Perpetuating this travesty just to line oil companies’ pockets is myopic and cruel, and it’s just one of many things that’s very wrong with offshore drilling. The other problems are more obvious, starting with the elephant in the room: climate change. Methane is one of the most destructive greenhouse gases, trapping 25 to 35 times more heat per ton than carbon dioxide. Unfortunately, it’s impossible to keep this admittedly cleaner-burning fuel from seeping into the atmosphere when you drill thousands of feet beneath the waves. “There are so many leaks at various stages where gas is drilled, processed, and distributed, that if the accumulated leakage is more than one percent of the total gas handled, you’ve completely destroyed any emissions advantage over burning coal,” says David Kyler with the Center for a Sustainable Coast.

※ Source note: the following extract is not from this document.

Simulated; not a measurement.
{"formula": "Gd2Si2O7", "space_group": "P2_1/c", "property": "Bader charges", "method": {"name": "r²SCAN, with Bader's analysis of the density", "program": "our DFT code", "known_error": "In our tests on over 100 crystals, our DFT code's and VASP's mean charges of an element differed by 0.01 e in the median, and by about 0.3 e at most, in perchlorates, where our DFT code's match a calculation with all the electrons."}, "notes": ["Sites are numbered by element in the order of the structure's list, and are given only where an element's atoms differ by 0.05 e or more.", "A Bader charge is not an oxidation state: in a salt it's usually smaller, and in an alloy it also counts how the atoms share the space.", "Our own script averages the atoms' charges, and gives any maximum of the density on a bond between two like atoms of a non-metal or metalloid to those atoms.", "The remaining notes are on the crystal's structure and ground state.", "The measured crystal that matches it was made under high pressure, and may be only metastable at normal pressure.", "A real form can lie above another if it is made at high pressure or temperature. DFT can also misrank two forms, as r²SCAN puts rutile above anatase, and hcp Co above bcc.", "The gap in r²SCAN is typically 20 to 30% too narrow, by our tests.", "r²SCAN can choose the wrong magnetic order, or give one to a crystal that really has none."], "caution": "The crystal's structure or ground state is in some doubt; see the notes after the results.", "structure": {"cell": {"a": 6.561, "b": 6.658, "c": 12.551, "beta": 107.79}, "sites": [["Gd", "4e", 0.0284, 0.1084, 0.3624], ["Gd", "4e", 0.3483, 0.1783, 0.1545], ["Si", "4e", 0.2098, 0.5766, 0.3894], ["Si", "4e", 0.3967, 0.674, 0.085], ["O", "4e", 0.0033, 0.7217, 0.3328], ["O", "4e", 0.1619, 0.108, 0.9601], ["O", "4e", 0.2241, 0.0113, 0.5487], ["O", "4e", 0.2901, 0.6685, 0.6505], ["O", "4e", 0.2972, 0.5092, 0.2873], ["O", "4e", 0.3742, 0.0901, 0.341], ["O", "4e", 0.4074, 0.7167, 0.4683]], "relaxed_in": "r²SCAN", "starting_structure": "a measured one from the Crystallography Open Database"}, "values": {"mean_charges_e": {"Gd": 2.26, "Si": 3.31, "O": -1.59}, "charges_of_unlike_sites_e": {"O1": -1.58, "O2": -1.56, "O3": -1.57, "O4": -1.57, "O5": -1.58, "O6": -1.58, "O7": -1.69}, "mean_basin_volumes_Å3": {"Gd": 14.2, "Si": 2.7, "O": 13.8}}, "ground_state": {"method": "r²SCAN", "program": "our DFT code", "energy_above_hull_meV_per_atom": 12, "magnetic_order": "ferrimagnetic", "kind_of_order_is_decided_in_this_method": false}, "notes_on_the_results": {"notes": ["The remaining notes are on the crystal's structure and ground state.", "The crystal lies 12 meV per atom above another structure of this formula, a measured one (COD 8103805) in space group P-1.", "The magnetic order is undecided, since the lowest states are too close to rank with confidence. Its opposed Gd moments are equal, as in an antiferromagnet, and it counts as ferrimagnetic only because no symmetry relates their sites."]}, "run_times": {"this_property": ["Our DFT code, r²SCAN single point with Bader charges (44 atoms, 72 k-points, spin-polarised): 1.7 min on 16 vCPUs (AMD EPYC)."]}}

Methane isn’t all that leaks, of course. Oil does, too, sometimes prodigiously so. The Deepwater Horizon spewed millions of gallons of it into the Gulf of Mexico in 2010, decimating untold millions of sea creatures. Fisheries crashed, beaches reeked, hapless birds floundered in black sludge. There’s an oil ring the size of Rhode Island on the seafloor, for crying out loud. The Gulf will probably never be the same. Big Oil says it’s learned from the disaster, but to risk such a thing again is unconscionable. Yes, more drilling would create jobs—at least until the next spill, which would wallop local economies—but so what? Almost anything creates jobs. An economy built on sustainable energy, which could employ at least as many people while preserving the planet for our grandchildren, makes far more sense. The perils of ignoring this vital transition are real and looming large.

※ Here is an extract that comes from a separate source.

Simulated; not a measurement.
{"formula": "Ga2GeSe", "space_group": "I-42d", "property": "electric field gradients and quadrupole couplings", "method": {"name": "r²SCAN", "program": "dft", "known_error": "In our tests on 74 crystals, 83 quadrupole couplings of various elements lay typically 10% from the measured ones, and within 25% four times in five, though small ones can be far off."}, "notes": ["The gradients are for atoms at rest. Vzz is the tensor's principal value of largest size. A coupling is the size of eQVzz/h, for the isotope's tabulated quadrupole moment Q (Stone, IAEA, INDC(NDS)-0833, 2021)."], "structure": {"cell": {"a": 5.728, "c": 11.581}, "sites": [["Ga", "8d", 0.2283, 0.25, 0.125], ["Ge", "4a", 0, 0, 0], ["Se", "4b", 0, 0, 0.5]], "relaxed_in": "r²SCAN", "starting_structure": "a calculated one from the Alexandria database"}, "values": {"sites": {"Ga": {"Vzz_1e21_V_per_m2": -14.3, "asymmetry": 0.45, "Vzz_axis": "at 33° to its shortest bond (to Ge)", "isotope": "69Ga", "quadrupole_coupling_size_MHz": 59.1, "highest_NQR_line_MHz": 30.5}, "Ge": {"Vzz_1e21_V_per_m2": -0.59, "asymmetry": 0.0, "isotope": "73Ge", "quadrupole_coupling_size_MHz": 2.77, "highest_NQR_line_MHz": 0.462}, "Se": {"Vzz_1e21_V_per_m2": 0.78, "asymmetry": 0.0}}}, "ground_state": {"method": "r²SCAN", "program": "dft", "energy_above_hull_meV_per_atom": 0, "magnetic_order": "none"}, "notes_on_the_results": {"notes": ["By Löwdin's projections, Ga's p orbital along the axis of Vzz holds 0.75 electrons, and the two across it 0.51 each on average. These counts move charge from anions to cations, so they compare only between sites with like neighbours, and to about 0.03 electron. They can explain a change of tens of percent in a gradient, but no smaller one.", "The remaining notes are on the crystal's structure and ground state.", "At its size, the gap in r²SCAN is typically 20 to 40% too narrow, by our tests, and can be under half the real one."]}, "run_times": {"this_property": ["r²SCAN single point with electric field gradients (8 atoms, 200 k-points): 10 s on 4 vCPUs (AMD EPYC).", "r²SCAN single point (8 atoms, 200 k-points): 12 s on 4 vCPUs (AMD EPYC).", "Together these used 88 vCPU-seconds."]}}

“We on the Atlantic Coast are ground zero for climate change,” says environmental activist Bill Hamilton. “We’re already seeing effects like flooding in places like St. Augustine, and not even at high tides. Pretty much everyone except oil industry—environmentalists, ocean-front homeowners, business owners—doesn’t want off-shore drilling. We all need to take climate change seriously, and investing in new carbon fuel infrastructure is stupid.”

So stupid, in fact, that there obviously is another factor at play here: profit. Powerful forces have a lot of money at stake and are loath to walk away from a seabed shot through with black gold, regardless of the environmental and economic damage they cause to extract it.

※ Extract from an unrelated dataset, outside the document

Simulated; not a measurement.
{"formula": "Y2O3", "space_group": "Ia-3", "property": "relaxed structure and ground state", "method": {"name": "r²SCAN0", "program": "dft", "in_general": "The crystal is relaxed with density functional theory in a plane-wave PAW code, using r²SCAN0, a hybrid of r²SCAN with a quarter of exact exchange, with spin. DFT starts from a learned potential's guess (PET-MAD or PET-OMat) where that lies near the starting structure, and from the starting structure too where the guess goes far. A few collinear magnetic orders are tried wherever a moment survives, and the relaxation keeps the starting symmetry unless such an order lowers it. All this is at 0 K, for perfectly ordered crystals, without zero-point energy, spin–orbit coupling, a Hubbard U or long-range dispersion forces. Here r²SCAN relaxes each crystal first and searches its magnetic orders. r²SCAN0 then relaxes it again on a coarser k-mesh, and its energy is corrected to the usual mesh by the change that r²SCAN shows between the two. In HSE06, where we tested it, that leaves an error of about 2 meV per atom in an insulator, and up to 20 in a metal. Where both functionals give a crystal no moments and a gap of over 0.15 eV, and r²SCAN shows that the coarser mesh displaces its structure, that is corrected in the same way."}, "structure": {"cell": {"a": 10.57}, "sites": [["Y", "8a", 0, 0, 0], ["Y", "24d", 0.2827, 0, 0.25], ["O", "48e", 0.0983, 0.1407, 0.6301]], "relaxed_in": "r²SCAN0", "starting_structure": "a measured one from the Crystallography Open Database", "before_relaxation": {"space_group": "Ia-3", "cell": {"a": 10.604}, "sites": [["Y", "8a", 0, 0, 0], ["Y", "24d", 0.2824, 0, 0.25], ["O", "48e", 0.0985, 0.1405, 0.6306]]}}, "values": {"volume_Å3_per_atom": 14.76, "density_g_per_cm3": 5.08, "formation_energy_eV_per_atom": -3.922, "band_gap_eV": 6.73, "least_direct_gap_eV": 6.77, "magnetic_order": "none"}, "measured": ["Measured at 295 K: a = 10.604 Å (Ferreira et al., Journal of Synchrotron Radiation, 2005; COD 1513300). The relaxed volume is 1.0% smaller. In the measured cell, the relaxed fractional coordinates put every atom within 0.01 Å of its measured place."], "notes_on_the_results": {"notes": ["Relaxed Y₂O₃: space group Ia-3, 40 atoms in the primitive cell, 14.76 Å³ per atom, 5.08 g/cm³", "Neighbours: Y1 has 6 O at 2.28 Å [YO₆ octahedron, angles 80 to 100°]. Y2 has 6 O (2 at 2.24, 2 at 2.26 and 2 at 2.32 Å). O has 4 Y at 2.24 to 2.32 Å. The shortest Y–Y distance is 3.50 Å.", "Formation energy: −3.922 eV per atom, from hcp Y (space group P6_3/mmc, antiferromagnetic in the lowest state that our search found in r²SCAN0, unlike the real metal) and O₂ molecules.", "Magnetism: no moments.", "r²SCAN had relaxed the crystal to 14.93 Å³ per atom.", "Band gap (r²SCAN0): 6.73 eV, indirect, from a point near k = (0.53, 0, 0) to Γ. The least direct gap is 6.77 eV, at Γ. On this structure r²SCAN's gap is 4.72 eV, and its least direct gap is 4.75 eV. Here k is in the reciprocal axes of the conventional cell."]}, "run_times": {"this_calculation": ["The learned potential PET-MAD, first guess at the structure, which DFT may not use (40 atoms): 13 s on 4 vCPUs (AMD EPYC).", "r²SCAN single point, 4 runs (40 atoms): from 10 s (2×2×2 k-mesh) to 53 s (3×3×3 k-mesh, spin-polarised) on 4 vCPUs, summing to 94 s.", "r²SCAN relaxation (40 atoms, 3×3×3 k-mesh, 4 steps): 12 s on 16 vCPUs (AMD EPYC).", "r²SCAN0 relaxation (40 atoms, 2×2×2 k-mesh, 5 steps): 4.2 min on 16 vCPUs (AMD EPYC).", "r²SCAN single point with band energies, 2 runs (40 atoms, 3×3×3 k-mesh): 13 s (bands at 26 k-points) and 15 s (bands at 12 k-points) on 16 vCPUs.", "r²SCAN0 single point with band energies (40 atoms, 2×2×2 k-mesh, bands at 1 k-point): 50 s on 16 vCPUs (AMD EPYC).", "Together these used 98 vCPU-minutes."]}}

“To take such huge risks when we know we need to do something different than use oil—someone is looking to make a short-term profit and place all of us at risk,” Hamilton says. “There’s no earthly reason to drill for oil in the Atlantic.”
As for the tired accusation that renewable energy is comparatively expensive and unreliable, that’s only because we’ve been propping up fossil fuels with giant subsidies and refusing to hold oil companies financially accountable for their rampant pollution. If you stack the deck against renewables like that, fossil fuels look pretty good. But in a fair fight, off-shore wind would beat off-shore drilling every time.

Offshore drilling along the Mid-Atlantic coast is currently prohibited. However, there are plans to lift the ban by 2017, and seismic testing to search for oil is scheduled to begin next year.

If enough people attend public meetings and otherwise express their displeasure, the Obama administration could yet change course. Hamilton also says he and other activists are trying to get a national marine sanctuary established in the Mid-Atlantic where all drilling activities are banned by definition.

“Drilling extends the era of fossil fuels by making more oil available,” Kyler says. “That doesn’t make sense when you’re trying to move to clean energy. Until the centers of power that make those decisions start thinking in the public interest instead of in the interest of Big Oil, we’re never going to get the serious policy decisions we need to address climate change.”